An old or flagged panel
The other project stands on its own. Many of these post-war homes are now sixty-plus years old, and a good number still run on the panel they were built with. Some of those are the era's obsolete, problem-brand panels: Federal Pacific Electric (FPE) Stab-Lok, Zinsco, Challenger, Pushmatic, split-bus, or an original fuse box that predates breakers entirely. Several of these carry a documented tendency to fail to cut power on an overload or short. The home's main protection can be compromised by design, not by isolated bad luck. The panel itself is the fix. The brand mechanics, how to recognize one, and the failure history live on our panel pages.
Not every old panel is a problem. Square D (QO and Homeline), GE, Siemens (ITE), Murray, and Cutler-Hammer panels went into Englewood homes alongside the flagged ones across these same decades. They generally aren't the ones that draw concern. Any panel can have trouble from a loose neutral or overloading, but the deal-killer brands carry a built-in pattern, not bad luck. The only way to know what's behind your cover is to have someone open it and look.

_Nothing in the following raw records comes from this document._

DFT results

Calculations on Ta1 Ti1 W2 (Fm3̄m) with DFT-PBEsol yield a room-temperature resistivity of 10.8 μΩ·cm.

Calculations on B1 Co1 (Pnma) (+1.6% biaxial strain in the (001) plane, other dimensions held) with MACE-MPA-0 (machine-learned potential) yield a lowest ω_opt(Γ) (< 0 if imaginary) of 156.7 1/cm.

With DFT (LDA), we obtain for In3Au4Zn (P4/mmm) a DOS near EF (about ±0.2 eV) of 0.406 states/eV per atom.

With DFT-PBEsol, we obtain for Al1 As4 Ga5 Sb2 (Pmm2) (on the lattice of Ga5AlP4Sb2) (remark: without LO-TO splitting) a maximum zone-center phonon frequency (no LO-TO splitting) of 380 1/cm.

With DFT-PBEsol, we obtain for Ni3 Sn1 (P6₃/mmc) (-0.8% biaxial strain in the (0001) plane) a lowest ω_opt(Γ) (< 0 if imaginary) of 107.2 1/cm.

Calculations on Y4Zr (I4/m) with DFT-HSE06 yield a volume per atom of 30.9 Å^3/atom.

Calculations on Ir1 O4 Pd1 (Cmmm) (+1.5% biaxial strain in the (001) plane) with SevenNet-0 (machine-learned potential) (remark: without LO-TO splitting) yield a maximum zone-center phonon frequency (no LO-TO splitting) of 626 1/cm.

Calculations on Ag1 P2 Pt5 Y2 (I4mm) with DFT-r2SCAN yield a mass density of 12.50 g/cm³, an average nearest-neighbour interatomic distance of 2.461 Å, a lattice constant a of 5.651 Å, a c lattice constant of 11.01 Å, a mean shortest distance from Pt to any other atom of 2.340 Å and a mean shortest distance from Ag to any other atom of 2.356 Å.

Calculations on C5 Pb1 Si4 (I4̄m2) with optB88-vdW (remark: doubtful: it includes the strain energy of another functional's geometry) yield a formation energy of 0.17 eV atom⁻¹.

Calculations on ordered Zr₀.₇₅Hf₀.₂₅N (Pmm2) with DFT-PBEsol yield a DOS near EF (about ±0.2 eV) of 0.260 states/eV per atom, a Voigt–Reuss–Hill shear modulus of 161.2 GPa, a VRH-averaged elastic modulus E of 402.9 GPa, a Poisson's ratio from the Hill-averaged bulk and shear moduli of 0.250, a polycrystalline longitudinal sound velocity of 7.318 km s⁻¹ and a transverse elastic wave velocity in the polycrystal of 4.227 km s⁻¹.

With DFT-r2SCAN, we obtain for moganite (SiO₂) (+3% biaxial strain in the (100) plane) (remark: without LO-TO splitting) a maximum zone-center phonon frequency (no LO-TO splitting) of 1207 1/cm. As measured, unstrained SiO2 (P42/mnm) has a highest zone-centre phonon of 966.2 cm⁻¹ (Raman).

With MACE-MPA-0 (machine-learned potential), we obtain for Ba4 Bi3 P1 Zn2 (Cm) a formation energy of -0.76 eV atom⁻¹.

Calculated properties

Compound; Space group; Functional; Volume [Å³/atom]; experiment
fluorite-type PrH2; -; r²SCAN; 14; volume 13.99 Å³/atom (diffraction)
C8H20N4P2S2; P21/c, no. 14; r2SCAN+rVV10; 10; -
Pt7InAs2; I4/mmm, no. 139; r²SCAN; 17; -
La3P2Se; Immm; r2SCAN+rVV10; 28; -
KN2SO2F5; P21/m, no. 11; r2SCAN+rVV10; 13; -
ZrNiAuIn; F-43m, no. 216; r²SCAN; 18; -
Y7CoS5; Cmcm, no. 63; r²SCAN; 22; -
NaVCl3; C2/c, no. 15; r2SCAN+U; 23; -
Ag3ZnGa12; P4/mmm, no. 123; r²SCAN; 17; -
CaCuN; P4/mmm; r²SCAN; 15; -
TlCdBrCl2; Cmcm; r2SCAN+rVV10; 29; -
hexagonal Bi2Ge2Te5; P-3m1; r2SCAN+rVV10; 31; -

Those problem-brand panels can also become an issue at a home sale or an insurance review, and replacing the panel clears the flag.
Which Englewood homes tend to have which electrical
Englewood is one concentrated wave of post-war building, so most of the city sorts by the same era rather than by sharply different decades. Where it hasn't been swapped, here's what tends to be behind the cover, and where the question leans.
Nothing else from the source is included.